Denso India Limited vs. CIT (Delhi High Court)

Even if TNMM is found acceptable as regards all other transactions, it is open to the TPO to segregate a portion and subject it to an entirely different method i.e. CUP if the assessee does not provide satisfactory replies to his queries (Mar 3, 2016)

The High Court had to consider the question “Whether the Transactional Net Margin Method adopted by the assessee is the most appropriate method envisaged under Section 92C(2) of the Income Tax Act, 1961 read with Rule 10C of the Income Tax Rules, 1962 and whether the Income Tax Appellate Tribunal had erred in directing the Assessing Officer to apply Comparable Uncontrolled Price Method?” HELD by the High Court:

(i) The narrow controversy which this Court is called upon to decide is as to whether the adoption of the CUP method by the revenue authorities was justified. What the assessee urges essentially is that whereas the TP report furnished by it applied the TNMM method which was found acceptable as regards all other transactions/business activities, it was not open to the revenue to segregate a portion and subject it to an entirely different method, i.e. CUP. The assessee relies upon paras 3.6, 3.9 and 3.10 of the OECD guidelines in support of its contentions. It also relies upon certain rulings of different Benches of the ITAT to urge that such sequential segregation and setting portion of the TP exercise – so to say, to break with the integrity is unjustified and unsupported by the text of the law, i.e. Section 92C of the Income Tax Act. The assessee also relies upon Rule 10E of the Income Tax Rules, which guide the proper approach of the TPO in such matters.

(ii) The cumulative effect of various provisions of the Income Tax Act, notably Sections 92, 92C, 92D and 92E read together with Rule 10B and 10D is the obligation to discern, if in a given set of circumstances, the assessee has disclosed international transactions, as well as an ALP. The ultimate purpose of this exercise- the primary onus of which is upon the assessee, is to ensure that no amount which is otherwise to be designated or treated as income, under law, escapes assessment. The assessee’s TP report is to be accurate and based on materials; its explanations for the queries raised by the TPO, convincing and reasonable. The underlying emphasis of the law (Section 92-C) is that the method appropriate to the transaction, amongst the four specified ones, is to be applied.

(iii) The factual discussion in this case clearly reveals that the assessee chose to import components not from the manufacturer (which was an AE) but an intermediary. Normally, this would have been a commercial decision, which revenue authorities would not question.
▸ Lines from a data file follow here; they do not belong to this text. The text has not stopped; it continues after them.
First-principles data

| Crystal | Space group | Functional | Se 4p orbital occupancy per atom | DOS-weighted average of E − EF over occupied Se 4p states [eV] |
|---|---|---|---|---|
| RuSeSn | P21/c | r²SCAN | 4.2 | -4.17 |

First-principles data

## ordered Mg0.25Zn0.75O in P3m1, (0001) in-plane biaxial strain of +3%, no out-of-plane cell relaxation
DFT (PBE) results
calculated bandgap energy: 1.02 eV
measured: Mg0.25Zn0.75O (alloy, P63mc): band gap = 3.83 eV (film, optical absorption)

## KI in P63/mmc, under 2 GPa
HSE06@PBE results
calculated bandgap energy: 4.95 eV
measured: KI (Fm-3m) at ambient pressure: optical gap = 5.8 eV (lowest absorption peak)

## Y6TaNbO14 in C2/m, +1.5% biaxial strain in the (010) plane
DFT (PBE) results
calculated bandgap energy: 2.99 eV

## Y2Al2BN5 in R3m, on the lattice of Sc2Al2BN5
vdW-DF-cx results
calculated bandgap energy: 1.43 eV

## Ga2InP3 in P3m1, (11-20) in-plane biaxial strain of -3.6%, no out-of-plane cell relaxation
HSE06@PBE results
calculated bandgap energy: 1.64 eV

## AlB2N3 in P63mc, +0.5% biaxial strain parallel to (0001)
GW (G0W0 from PBEsol) results
calculated bandgap energy: 5.34 eV

## rock-salt MgS in Fm-3m, +3.6% shear strain between [001] and [110]
GW (G0W0 from PBE) results
calculated bandgap energy: 3.93 eV

## wurtzite AlSb
HSE06@PBE results
calculated bandgap energy: 1.60 eV
measured: AlSb (F-43m): band gap = 1.6 eV

## CuAgBr2 in R-3m, using the AgCuCl2 cell parameters
GFN1-xTB (tight binding) results
calculated bandgap energy: 1.33 eV

## BC2N in P2221
GW (G0W0 from PBE) results
calculated bandgap energy: 3.54 eV
measured: BC2N (phase not stated): band gap = 2.1 eV (indirect, high-resolution EELS)

## MoS2, sheet, both in-plane lattice constants changed by +1%
r²SCAN+rVV10 results
calculated bandgap energy: 0.00 eV

## Hf3Si3N8 in P-6
DFT (PBE) results
calculated bandgap energy: 2.25 eV

## SnPbSSe in R3m, under 1 GPa
r2SCAN meta-GGA results
remark: doubtful: the gap is so narrow that the bands may be crossed or inverted
calculated bandgap energy: 0.07 eV

## Sn4S5Se3 in P3m1
r²SCAN+rVV10 results
calculated bandgap energy: 0.53 eV
measured: SnS1.25Se0.75 (alloy, P-3m1): optical gap = 1.71 eV (300 K, piezoreflectance)

## ordered CdGa1.5Al1.5 in P-4m2
DFT (PBE) results
calculated bandgap energy: 0.00 eV

## TaZrPb2O6 in P4/mmm
optB88-vdW results
calculated bandgap energy: 0.00 eV

## SnPbSr2O6 in C2/m, +3% biaxial strain parallel to (001)
HSE06@PBE results
calculated bandgap energy: 1.54 eV

## ordered ZnS0.5Te0.5 in P3m1, under 1.5 GPa
HSE06@PBE results
calculated bandgap energy: 1.05 eV
measured: ZnS0.5Te0.5 (alloy) at ambient pressure: band gap = 2.36 eV

## CoP4 in Immm
DFT (PBEsol) results
calculated bandgap energy: 0.00 eV

## Al3PAsSb in P3m1, [0001], [11-20] shear strain component = +1.5%
mBJ results
calculated bandgap energy: 1.12 eV

## Ni6PtMn in Fm-3m, +2.4% biaxial strain parallel to (111)
DFT (PBEsol) results
calculated bandgap energy: 0.00 eV

## GaCaLi in P-6m2, using the LiCaSn cell parameters
r2SCAN meta-GGA results
calculated bandgap energy: 0.00 eV

## TiNbAlC in P-6m2
RPBE results
calculated bandgap energy: 0.00 eV

## Zn5PbSTe5 in P3m1
HSEsol results
calculated bandgap energy: 0.76 eV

First-principles data

[BLYP] ordered Mg0.2Cd0.4Zn0.4S [Imm2], (001) biaxial strain, ε = +1%: strain-induced change in total energy = 1.058 meV atom⁻¹, direction-averaged in-plane stress σ_ip (positive for tension) = 0.607 GPa
[r2SCAN] KSr2O6I [R-3], (11-20) biaxial strain, ε = -0.75% (remark: without LO-TO splitting): highest-frequency Γ mode without LO–TO splitting = 718 cm⁻¹
[r2SCAN] SrLaAgAl [F-43m]: density of electronic states g(E) within roughly 0.2 eV on either side of the Fermi level = 0.708 states/eV per atom, Fermi velocity averaged over the Fermi surface = 4.149 10⁵ m/s, intraband plasma frequency ω_p (isotropic average) = 3.932 eV
[r²SCAN+D3(BJ)] Be2Cl3I [Cm]: V/N = 26.2 Å³/atom
[SevenNet-l3i5 (machine-learned potential)] aluminium monoxycarbide [P-4m2]: V/N = 11.5 Å³/atom
[PBEsol] HfAl2Si [I4/mmm]: electron-phonon resistivity at 300 K = 19.9 μΩ-cm
[PET-MAD-S 1.6 (machine-learned potential)] Na2SnGeBr6 [R3] (remark: doubtful: the cell's symmetry or starting geometry may have kept it from a lower structure; without LO-TO splitting): highest-frequency Γ mode without LO–TO splitting = 161 cm⁻¹
[LDA] V2PdN [R-3m]: V/N = 11.1 Å³/atom
[HISS+SOC] BaRh2GaAs [I4mm]: calculated electronic band gap = 0.00 eV
[PBEsol] CsK2Ag3C6 [C2/m] (remark: doubtful: it relaxed to a cell whose proportions differ from the given one's by over 8%): V/N = 25.8 Å³/atom
[PBEsol] Ta4W [R-3m], uniaxial [11-20] strain of -3%: lowest zone-center optical phonon frequency (negative if imaginary) = 129.2 cm⁻¹
[PET-OMat-S (machine-learned potential)] CuNiH3 [Pm-3m]: aggregate compressional wave velocity V_P = 5.579 km/s, polycrystalline transverse sound velocity = 2.663 km/s, elastic-constant Debye temperature T_D = 475.2 K
[PBEsol] ordered Sn0.125Ge0.75Si0.125 [P3m1], under 1 GPa pressure: V/N = 23.5 Å³/atom
[HSE06] MgSbO3 [R-3], on the lattice of MgBiO3: calculated minimum direct band gap = 2.810 eV
[HSE06+D3] GaCl2I [P-1], under 0.5 GPa pressure (remark: without LO-TO splitting): highest-frequency Γ mode without LO–TO splitting = 422 cm⁻¹
[PBEsol] ZnCd2Se3 [P3m1], uniaxial [0001] strain of -3%: lowest zone-center optical phonon frequency (negative if imaginary) = 22.14 cm⁻¹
Within r2SCAN meta-GGA, Nb_Mo (site 1 of 3) in Mo3WSe8 (space group No. 25) (1 in 6) is found to have a calculated largest spacing between adjacent energy levels near the Fermi level of 0.814 eV and a calculated highest occupied to lowest unoccupied eigenvalue gap of 0.000 eV.
Within GGA-PBE, a (100) slab of NbTi2N3 (space group No. 12) (6.5 Å film) is found to have an average distance from each atom to its closest neighbor of 2.062 angstrom, a film thickness measured between the outermost atomic centers of 4.460 angstrom and a separation of the closest pair of atoms of 1.987 angstrom.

Simulation summary

Σ65 (810)[001] symmetric tilt grain boundary in fcc Cu / r2SCAN (remark: not checked against measurements; a lower structure may exist; may depend on the cell's size) / work of separation per unit area: 2.89 J m⁻²
Σ7 (111) twist grain boundary in fcc Al / RPBE (remark: not checked against measurements) / work of separation per unit area: 1.26 J m⁻²
the Σ27 (115)[1-10] symmetric tilt grain boundary in bcc W / r2SCAN (remark: not checked against measurements) / work of separation per unit area: 5.34 J m⁻²
Σ11(113)[1-10] symmetric tilt boundary in an fcc Ir bicrystal / r2SCAN (remark: not checked against measurements) / work of separation per unit area: 5.66 J m⁻²
Mo grain boundary (bcc, Σ25, symmetric tilt, rotation axis [001], plane (710)) / r2SCAN (remark: not checked against measurements) / work of separation per unit area: 5.18 J m⁻²
Σ17 (530)[001] symmetric tilt GB of CsCl-type IrAl / r2SCAN (remark: not checked against measurements) / work of separation per unit area: 3.16 J m⁻²
the Σ3 (11 11 -1)/(115)[1-10] asymmetric tilt grain boundary in fcc Rh / r2SCAN (remark: not checked against measurements; the cut leaves faces that lie above the crystal's plain ones) / work of separation per unit area: 4.63 J m⁻²
hcp Ru(0001) on both sides of 12.3 S atoms per nm², bottom-to-top order, close-packed directions parallel / RPBE (remark: the same calculation in r2SCAN missed its lab check; an idealized interface; a small or negative work is unsure) / W_sep,min: -0.02 J m⁻²
the Σ17 (223)[1-10] symmetric tilt grain boundary in fluorite CoSi2 / RPBE (remark: not checked against measurements; may include another fault beside the boundary; a lower structure may exist; the work of separation may be too high; may not be converged; may depend on the cell's size; the boundary is a wide layer) / work of separation per unit area: 2.06 J m⁻²
Σ33 (441)[1-10] symmetric tilt grain boundary in rock-salt TiN / r2SCAN (remark: not checked against measurements) / work of separation per unit area: 3.75 J m⁻²
(201) twin interface in beta-Ga2O3 / r2SCAN (remark: not checked against measurements; may depend on the cell's size) / work of separation per unit area: 1.98 J m⁻²
C11b MoSi2(110) homojunction with an interfacial carbon coverage of 11.3 atoms/nm², bottom-to-top order, close-packed directions parallel / r2SCAN (remark: this method missed its lab check; an idealized interface; the parted faces rebuild; a lower structure may exist) / W_sep,min: 2.66 J m⁻²
the Σ83 (119)[1-10] symmetric tilt grain boundary in diamond-cubic Si / PBEsol (remark: not checked against measurements; a lower structure may exist; may depend on the cell's size) / work of separation per unit area: 2.31 J m⁻²
the Σ3 (110) twist grain boundary in rock-salt ZrN / PBEsol (remark: not checked against measurements) / work of separation per unit area: 3.02 J m⁻²
CsCl-type RuAl(110) / N (3.2 atoms/nm²) / CsCl-type RuAl(110) stack, bottom-to-top order, close-packed directions parallel / PBEsol (remark: the same calculation in r2SCAN missed its lab check; an idealized interface; a lower structure may exist) / W_sep,min: 4.36 J m⁻²
the Σ7 (321)[-111] symmetric tilt grain boundary in fluorite NiSi2 / r2SCAN (remark: not checked against measurements) / work of separation per unit area: 1.78 J m⁻²
Σ7 (111) twist grain boundary in fcc Ag / RPBE (remark: not checked against measurements) / work of separation per unit area: 0.94 J m⁻²
Σ5 (310)[001] symmetric tilt grain boundary in bcc Ta / RPBE (remark: not checked against measurements; may depend on the cell's size) / work of separation per unit area: 3.64 J m⁻²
DFT results

Hf4CN (I-4m2) by PET-OMAD-S (machine-learned potential) => K0 163 GPa
WMoSe₄ (P-6m2) by rVV10 => K0 51 GPa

Computed values

PBEsol0 run on ZrTi2HfO8 in Cmmm finished: theoretical electronic band gap = 4.4 eV
DFT-HSE06 run on trigonal Zn5Cd3O8 in P3m1 finished: theoretical electronic band gap = 1.3 eV
DD-r2SCANH run on tetragonal Ba4SbTe2I in I4/mmm, on the lattice of Ba4SbTe2Br finished: theoretical electronic band gap = 1.5 eV
AM05 run on Na2AsInTe4 in P2/m (remark: doubtful: the gap is so narrow that the bands may be crossed or inverted) finished: theoretical electronic band gap = 0.1 eV
DD-r2SCANH run on tetragonal CdSr2Se2F2 in P-4m2 finished: theoretical electronic band gap = 3.8 eV
DFT-HSE06 run on cubic ZrNH in F-43m finished: theoretical electronic band gap = 2.7 eV
DFT-PBEsol run on C54 titanium disilicide in Fddd, +2.4% uniaxial strain along [100], other dimensions held finished: theoretical electronic band gap = 0.0 eV; vs experimental value: unstrained TiSi2 (face-centred orthorhombic, Fddd): band gap 0 eV (a metal, no gap)
HSE06+D3 run on 3R-moly disulfide in R3m, +2% uniaxial strain along [1-100], other dimensions held finished: theoretical electronic band gap = 1.4 eV
mBJ run on orthorhombic B3NP2 in Imm2, +1.2% uniaxial strain along [001] finished: theoretical electronic band gap = 1.6 eV
HISS run on rhombohedral HgSnCs2Br6 in R-3, +3.6% biaxial strain in the (0001) plane, other dimensions held finished: theoretical electronic band gap = 1.2 eV
mTASK run on PbCdSn2Se4 in C2/m finished: theoretical electronic band gap = 1.0 eV
DFT (LDA) run on ZnMoN2 in P63mc finished: theoretical electronic band gap = 0.0 eV
DFT-HSE06 run on trigonal Al2Zn2MgBa in P-3m1 finished: theoretical electronic band gap = 0.0 eV
DFT-HSE06 run on monoclinic Mo2YLaN6 in Pm finished: theoretical electronic band gap = 2.2 eV
DFT-HSE06 run on tetragonal CuPt2Y in P4/mmm, on the lattice of YPt2Pd finished: theoretical electronic band gap = 0.0 eV
DFT-HSE06 run on tetragonal Ni3CoZr8 in P422 finished: theoretical electronic band gap = 0.0 eV
HSE06+D3 run on orthorhombic Sc2Lu2S4Br3Cl in Fmm2 finished: theoretical electronic band gap = 3.3 eV
DFT-HSE06 run on hexagonal InPt3 in P63/mmc finished: theoretical electronic band gap = 0.0 eV; vs experimental value: InPt3 (Cu3Au type, Pm-3m): band gap 0 eV (a metal, no gap)
HSEsol run on CaSeS in Cmcm finished: theoretical electronic band gap = 1.1 eV
DFT-HSE06 run on tetragonal AlInP2 in P-4m2 finished: theoretical electronic band gap = 2.3 eV; vs experimental value: In0.5Al0.5P (zincblende random alloy, F-43m): smallest direct gap 2.6 eV (film, low-temperature optical absorption)
LAK run on hexagonal AlAgZr in P-6m2, +1.5% uniaxial strain along [0001], other dimensions held finished: theoretical electronic band gap = 0.0 eV
DFT-r2SCAN run on orthorhombic TiAg2K2Se4 in C222 finished: theoretical electronic band gap = 1.6 eV
DFT-HSE06 run on TiW in P21/m finished: theoretical electronic band gap = 0.0 eV
DFT-r2SCAN run on orthorhombic PbO2 (plumbic oxide) in Pnnm, at 4.5 GPa finished: theoretical electronic band gap = 0.1 eV; vs experimental value: PbO2 (β, P42/mnm) at ambient pressure: optical gap 1.7 eV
Computed values

With PBEsol, we obtain for the Ni adatom on Al/Ni-terminated D513 Ni2Al3(01-11) (bulk-terminated, minimum-surface-energy termination) (remark: not checked against measurements; a lower form of the defect may exist; this ideal face wouldn't be stable in equilibrium) an effective formation energy (against the bulk, stoichiometric crystal at 300 °C) of 1.38 eV.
Calculated properties

## CN/Ru(101̄5)
r2SCAN+rVV10//rev-vdW-DF2 results
remark: the same calculation in rev-vdW-DF2 missed its lab check
energy of formation from CH₄(g), NH₃(g) and H₂(g): 0.92 eV

## CN/Mo(321)
r2SCAN+rVV10//rev-vdW-DF2 results
remark: the same calculation in rev-vdW-DF2 missed its lab check
energy of formation from CH₄(g), NH₃(g) and H₂(g): 0.47 eV

## fluorine-on-oxygen substitutional defect in InGaZnO₄ (amorphous, 270 K/ps cooling), O site originally coordinated by three Zn (1.89, 1.95, 2.10 Å) and one In (2.17 Å), EF at the CBM, referenced to ½F₂ and ½O₂
DD-PBE0 results
remark: a learned potential made the glass; not checked against measurements; one site in one model; includes a lasting rearrangement of the glass
formation energy in charge state -1: -0.72 eV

First-principles data

With r2SCAN, we obtain for a complex of a C-on-Si antisite and a C-on-Si antisite in 4H-silicon carbide (space group No. 186) (4H polytype, charge +2, C1 symmetry, local vibrational mode: the 2nd highest of 4 found about its light atoms) (remark: the structure may be metastable in r2SCAN; the structure changed as it relaxed; further local modes may be missing; may lie within the host's longitudinal optical band) a harmonic vibrational frequency shift on substituting ¹³C for both ¹²C atoms of the defect of -20.6 cm^-1.

Calculations on interstitial C next to interstitial H in diamond cubic Si (space group Fd-3m) (charge -1, C1 symmetry, local vibrational mode: the 6th highest of 6) with r2SCAN yield a harmonic vibrational frequency shift on substituting ¹³C for the defect's ¹²C of -3.5 cm^-1.

Calculations on a complex of an interstitial F atom and a Si dopant on a Hf site in monoclinic hafnium oxide (charge -1, C1 symmetry, local vibrational mode: the 3rd highest of 4) with r2SCAN (remark: its lab check passed, but had no case like this) yield a change in harmonic wavenumber when the defect's silicon-28 atom is replaced by silicon-30 of -6.7 cm^-1 and a harmonic wavenumber shift Δν for ¹⁸O-for-¹⁶O substitution at one oxygen atom 1.60 Å from the defect's silicon of -24.9 cm^-1.

Calculations on B on Ga's site next to a vacancy of Ga in wurtzite GaN (space group P63mc) (charge -3, C1 symmetry, local vibrational mode: the 5th highest of 6 found about its light atoms, in a phonon gap) with r2SCAN (remark: its lab check passed, but had no case like this; the defect has a further local mode, which wasn't calculated; further local modes may be missing) yield an isotopic shift Δν in the harmonic approximation (¹⁰B relative to ¹¹B at the B atom of the defect) of 8.1 cm^-1.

compound  symmetry  system  functional  remark  average electron effective mass [mₑ]
ottemannite tin sesquisulfide  -  -  LDA  doubtful  0.51
ordered AlSe0.625S0.375  Pm, #6  +0.8% (001) biaxial strain  PBE+D3(BJ)  -  0.49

monoclinic Cs₂Ru(NO)Cl₅·2H₂O in P2₁/c | r²SCAN | E(VB) − E(VB−1) 0.00 eV
tetragonal Cs₅PTe in P4/mmm | r²SCAN+rVV10 | E(VB) − E(VB−1) 0.40 eV
orthorhombic FrVTeO₆ in Imma | r²SCAN | E(VB) − E(VB−1) 0.00 eV
K2SrCd2S4 in C2/m | r²SCAN+rVV10 | E(VB) − E(VB−1) 0.14 eV
monoclinic FrAlPo₂ in C2/c | r²SCAN+rVV10 | E(VB) − E(VB−1) 0.16 eV
KGaH4 in P42/nmc | r²SCAN | E(VB) − E(VB−1) 0.00 eV
Sr6Te5 in C2/m | r²SCAN+rVV10 | E(VB) − E(VB−1) 2.24 eV
triclinic CsNa₂Li₄B₇O₁₄ in P1̄ | r²SCAN | E(VB) − E(VB−1) 0.00 eV
TlCdO(PO4) in C2/c | r²SCAN | E(VB) − E(VB−1) 0.36 eV
tetragonal Sr₄SiAs₄ in P4₂/nmc | r²SCAN+rVV10 | E(VB) − E(VB−1) 0.00 eV
cubic LiIrPbH₆ in F4̄3m | r²SCAN | E(VB) − E(VB−1) 1.48 eV
monoclinic Cs₂SmYS₄ in P2/m | r²SCAN+rVV10 | E(VB) − E(VB−1) 0.00 eV
HP-Bi₂O₃ in P31c | r²SCAN | E(VB) − E(VB−1) 0.00 eV
monoclinic Cs₆AlSb₃ in P2₁/m | r²SCAN+rVV10 | E(VB) − E(VB−1) 0.09 eV
RbLaHgS3 in Cmcm | r²SCAN+rVV10 | E(VB) − E(VB−1) 0.00 eV
monoclinic C₁₂H₁₅Cl₂O₄P in P2₁ | r²SCAN+rVV10 | E(VB) − E(VB−1) 0.00 eV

Computed values

According to AM05, CsPbInBr5Cl (space group P1) (at 3 GPa) has an average electron effective mass of 0.65 m₀.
Calculated properties

Compound & Case & Functional & Remark & Film thickness from the topmost atom of the uncoated substrate to the topmost atom of the monolayer, ignoring hydrogen [Å] \\
\hline
bare Cu(111) substrate & ordered monolayer of the thiol C12H23F3S (R-SH → RS* + ½ H2, R = 12,12,12-trifluorododecyl), 3.64 molecules per nm², 1 per cell & rev-vdW-DF2 & this kind of calculation missed its lab check; without the metal adatoms that real thiolates bind & 12.3 \\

First-principles data

formula & symmetry & case & measured & theory & remark & calculated energy gap [eV] \\
\hline
Al$_{2}$B$_{2}$As$_{3}$Sb & Cm & - & - & HSE06 & doubtful: the step to a band edge, which was taken from another method's bands, may not hold here & 0.0 \\
zinc blende CdS(110) slab & - & 8.4 Å film & bulk CdS (sphalerite, F-43m): band gap 2.4 eV & PBE & - & 1.7 \\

First-principles data

cinnabar (HgS) (P3221), Bi on the S site (Bi_S), 1 out of 12 | r²SCAN+D3(BJ) | lattice parameter a: 4.222 Å | lattice constant c: 9.633 Å | mean distance between the dopant and its 2 nearest neighbours: 2.731 Å | volume change per atom: 4.042 %
cubic LiPd2 (Fd-3m), Au on the Li site (Au_Li), 1 out of 8 | LAK | density of states within about 0.4 eV of the Fermi energy: 0.469 states/eV per atom
monoclinic ZrTiSe4 (P2/m), Ru on the Ti site (Ru_Ti), 1 out of 4 | PET-OMat-S (machine-learned potential) (remark: doubtful: it includes the strain energy of another functional's geometry) | energy of substitution: 2.83 eV
tetragonal TaTi5Fe2 (P-4m2) | r²SCAN+rVV10 (remark: doubtful: the cell and its end members may not have kept one structure) | formation energy referenced to the Pm-3n phases of Ta3Fe and Ti3Fe: -4.696 meV atom⁻¹
orthorhombic Sr2Au3Bi (Fmmm), neutral Au monovacancy (V_Au) (site 2 of 2), simulation box of 36 atoms | r²SCAN | average outward breathing displacement of the defect's nearest neighbours: -0.055 Å | displacement d_max of the most displaced host atom: 0.101 Å
ZnO2 (Pa-3), In substituting for Zn, 1 in 16 | GGA-PBEsol | energy of substitution: 0.12 eV
triclinic Pd13Ni2 (P-1), neutral Pd-on-Ni antisite defect (Pd_Ni), simulation box of 30 atoms | r²SCAN | density of states within about 0.4 eV of the Fermi energy: 1.175 states/eV per atom | spin polarization around the Fermi energy: -37.81 % | net spin magnetic moment per cell: 13.18 Bohr magnetons | largest local spin magnetic moment μ_spin: 1.262 Bohr magnetons
rhombohedral LaYO2 (R-3m), (11-20) surface, 13.4 Å thin film | r²SCAN | electron work function: 2.31 eV
monoclinic Hf2Se3 (C2/c) | r²SCAN | average volume per atom: 22.4 Å^3/atom
tetragonal Pd2Ni (I4/mmm), (100) surface, 6.8 Å thin film | MEAM (force field) | specific surface energy: 1.74 J m⁻²
tetragonal EuMg2H6 (P4/mmm), Pb on the Mg site (Pb_Mg), 1 out of 8 | PBEsol+U | net spin magnetic moment per cell: 28 Bohr magnetons | largest local spin magnetic moment μ_spin: 6.712 Bohr magnetons
tetragonal UCu4Al8 (I4/mmm), neutral U-on-Al antisite defect (U_Al) (12-fold site), simulation box of 26 atoms | GGA-PBEsol | density of states within about 0.4 eV of the Fermi energy: 0.787 states/eV per atom | spin polarization around the Fermi energy: 17.99 % | net spin magnetic moment per cell: 3.54 Bohr magnetons | largest local spin magnetic moment μ_spin: 1.058 Bohr magnetons
orthorhombic PbZrO3 (Imma), Ga on the Pb site (Ga_Pb), 1 out of 8 | r²SCAN | lattice parameter a: 5.803 Å | cell length b: 8.240 Å | lattice constant c: 5.916 Å | mean distance between the dopant and its 5 nearest neighbours: 2.524 Å | volume change per atom: -0.062 %
cubic PtGaSi (F-43m), neutral Si-on-Ga antisite defect (Si_Ga), simulation box of 48 atoms | r²SCAN+SOC (remark: doubtful) | density of states within about 0.4 eV of the Fermi energy: 0.327 states/eV per atom
rhombohedral Sr4In2Ga (R-3m), (10-11) surface, 9.5 Å thin film | BEEF-vdW | electron work function: 2.94 eV
rhombohedral In3GaPSb3 (R3m), (11-20) surface, 6.6 Å thin film | GGA-PBEsol | calculated band gap E_g: 0.20 eV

DFT results

orthorhombic Mg2In3Ga [Pmm2, No. 25] | DFT (r2SCAN) | mean Bader charge on magnesium atoms: 1.44 e | mean Bader charge on indium atoms: -0.63 e | mean Bader charge on gallium atoms: -1.00 e
GeNbTe [P4/nmm] | r2SCAN+rVV10 | mean Bader charge on germanium atoms: -0.44 e | mean Bader charge on niobium atoms: 1.13 e | mean Bader charge on tellurium atoms: -0.69 e
Ba3Ag2Sn2 [C2/m] | DFT (r2SCAN) | mean Bader charge on barium atoms: 1.23 e | mean Bader charge on silver atoms: -0.66 e | mean Bader charge on tin atoms: -1.18 e
tetragonal SrCa4Te5 [I4/mmm, No. 139] | r2SCAN+rVV10 | mean Bader charge on strontium atoms: 1.45 e | mean Bader charge on calcium atoms: 1.49 e | mean Bader charge on tellurium atoms: -1.48 e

However, interestingly, the vendor of the components (which constituted over 85% of the raw materials imported and about 38% of the total raw materials sourced) was also connected with both the assessee and the manufacturer. If these realities emerged during the TP exercise, compelling the TPO to closely scrutinize the value of such imports and seek further details from the assessee, to justify its decision, the onus was clearly on the latter to afford a convincing and reasonable explanation. Such of the explanations that were forthcoming, were apparently unconvincing. What the assessee banks upon in its appeal to this Court is the unbending and inflexible acceptance of its TP exercise; according to its logic, a “bundled” or aggregated series or chain of transactions used in the TP report should remain undisturbed. Now, there can be no dispute that the AO would normally accept the figures given, if they do not show features that call for his interference. However, his job also extends to critically evaluating materials and in cases which do require scrutiny, go ahead and do so. In the process, at least in this case, the unusual features which remained unexplained by the assessee, influenced the TPO and the AO to resort to transfer pricing adjustment and determine ALP by adopting the CUP method for the procurements from Sumitomo Japan. The “second test” spoken of in Sony Ericcson (supra) i.e “the form and substance of the transaction were the same but the arrangements made in relation to a transaction, when viewed in their totality, differ from those which would have been adopted by an independent enterprise behaving in a commercially rational manner..” was in effect adopted. This Court finds no infirmity in this approach. As a result, the question framed is answered against the assessee and in favour of the revenue (Commissioner of Income Tax v. EKL Appliances Ltd. (2012) 345 ITR 241 (Del) and Sony Ericsson Mobile Communications India (P) Ltd v Commissioner of Income Tax (2015) 374 ITR 118 (Del) followed).